This event made me feel that we might be heading towards disposable software. Keeping the life cycle of the rapid development tools in mind should we design cost effective disposable software? By taking the example of How to Create a Blog from Scratch Using Ruby on Rails in simple steps, I believe that we might be heading towards a solution of disposable software. A large application could be built using many pieces of disposable software if we take care of data integrity during upgrades or replacements and effective communication between applications.

The questions that arise are; How long is long enough to dispose the software? Software development costs are ever increasing, will this model fit enterprises? Will this mindset make software accessible to the masses at a cheap cost?

My take on the questions.

Q. How long is long enough to dispose the software?

A. We could take around 2-3 years for a software to be useful for us before we reach out for an upgrade.

Q. Software development costs are ever increasing, will this model fit enterprises?

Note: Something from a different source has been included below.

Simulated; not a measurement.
{"formula": "TiV2Mo3B4", "space_group": "Amm2", "property": "orbital make-up of the electronic states", "method": {"name": "r²SCAN, with Löwdin's projections of the states", "program": "our DFT code", "known_error": "In our tests on 61 crystals, our DFT code and VASP agreed within 0.05 eV on a centre and 1 point on a share nine times in ten, but another choice of orbitals often changes a share by 10 to 60% of itself, and typically moves a centre by 0.1 eV, or by 0.3 for an early metal's d and 0.7 for a metal's p."}, "notes": ["Our DFT code projects the states on free atoms' orbitals, made orthogonal by Löwdin's method, and our own script averages over energy, so counts and shares are approximate.", "A shell's centre is the mean energy of the middle 80% of its filled states, over all its element's atoms, and its marks are the means around their 10% and 90% points. Its count includes its share of the bonds, so a formally empty shell has one too.", "Energies are from the Fermi level, and states are counted down to −17 eV. A shell may have gaps between its marks, so its centre is a mean and needn't be a level. Weight in a distant band can pull a mark far out, and the centre too.", "Densities of states are of both spins, and are converged to about 5%, except beside narrow peaks and in dips. Those at the Fermi level are averaged over about 0.1 eV, so beside a steep edge they take in its tail.", "The rest of the states lies in shells that aren't named, such as most elements' outer s, or in no orbital, as between the atoms. Most metals' empty p shells aren't projected on, so their neighbours' counts and shares take in part of that weight."], "structure": {"cell": {"a": 3.127, "b": 8.264, "c": 8.345}, "sites": [["Ti", "2a", 0, 0, 0], ["V", "4e", 0.5, 0.2498, 0.0719], ["Mo", "2a", 0, 0, 0.6419], ["Mo", "4d", 0, 0.1786, 0.3226], ["B", "2b", 0.5, 0, 0.2095], ["B", "2b", 0.5, 0, 0.4323], ["B", "4e", 0.5, 0.111, 0.8228]], "relaxed_in": "r²SCAN", "starting_structure": "a calculated one, made by putting other elements into a structure from the Materials Project or the Crystallography Open Database and relaxing it with the learned potential PET-OMat"}, "values": {"filled_shells": {"Ti 3d": {"electrons_per_atom": 2.9, "centre_eV": -2.43, "lower_mark_eV": -5.9, "upper_mark_eV": -0.7}, "V 3d": {"electrons_per_atom": 3.8, "centre_eV": -2.24, "lower_mark_eV": -4.9, "upper_mark_eV": -0.6}, "Mo 4d": {"electrons_per_atom": 5.2, "centre_eV": -3.47, "lower_mark_eV": -6.9, "upper_mark_eV": -1.3}, "B 2p": {"electrons_per_atom": 2.6, "centre_eV": -4.19, "lower_mark_eV": -7.5, "upper_mark_eV": -2.0}}, "states_at_the_fermi_level_per_eV_per_atom": 0.29, "mean_states_per_eV_per_atom_in_ranges_from_the_fermi_level": {"−1.5 to 0 eV": 0.4, "−0.3 to 0 eV": 0.25, "0 to 0.3 eV": 0.4, "0 to 1.5 eV": 0.58}, "shares_at_the_fermi_level_percent": {"V 3d": 45, "Mo 4d": 31, "Ti 3d": 12, "B 2p": 9, "the rest": 3}, "states_at_the_fermi_level_per_eV_per_atom_of_its_element": {"Ti 3d": 0.35, "V 3d": 0.65, "Mo 4d": 0.29, "B 2p": 0.063}}, "ground_state": {"method": "r²SCAN", "program": "our DFT code", "energy_above_hull_meV_per_atom": 2, "magnetic_order": "none"}, "notes_on_the_results": {"notes": ["Within 1.5 eV of the Fermi level the density of states, per eV and atom and averaged over about 0.1 eV, is highest (0.80) at +1.40 eV. Within 1.5 eV of the Fermi level it is lowest (0.24) at −0.15 eV."]}, "run_times": {"this_property": ["Our DFT code, r²SCAN single point with density of states (10 atoms, 396 k-points, 2,541-point k-mesh for the density of states): 28 s on 16 vCPUs (AMD EPYC)."]}}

A. My experience with enterprises is very limited, as far as I know the huge cost in procurement of an earlier version has been a mental block for organizations to go for a timely upgrade. If we make software development faster and cheaper then there is a high chance of regular upgrades.

Q. Will this mindset make software accessible to the masses at a cheap cost?

A. Right now many services are beginning to become available for super cheap cost empowered by the cloud, it could be possible in the near future that people can get made to order software at a cheaper price.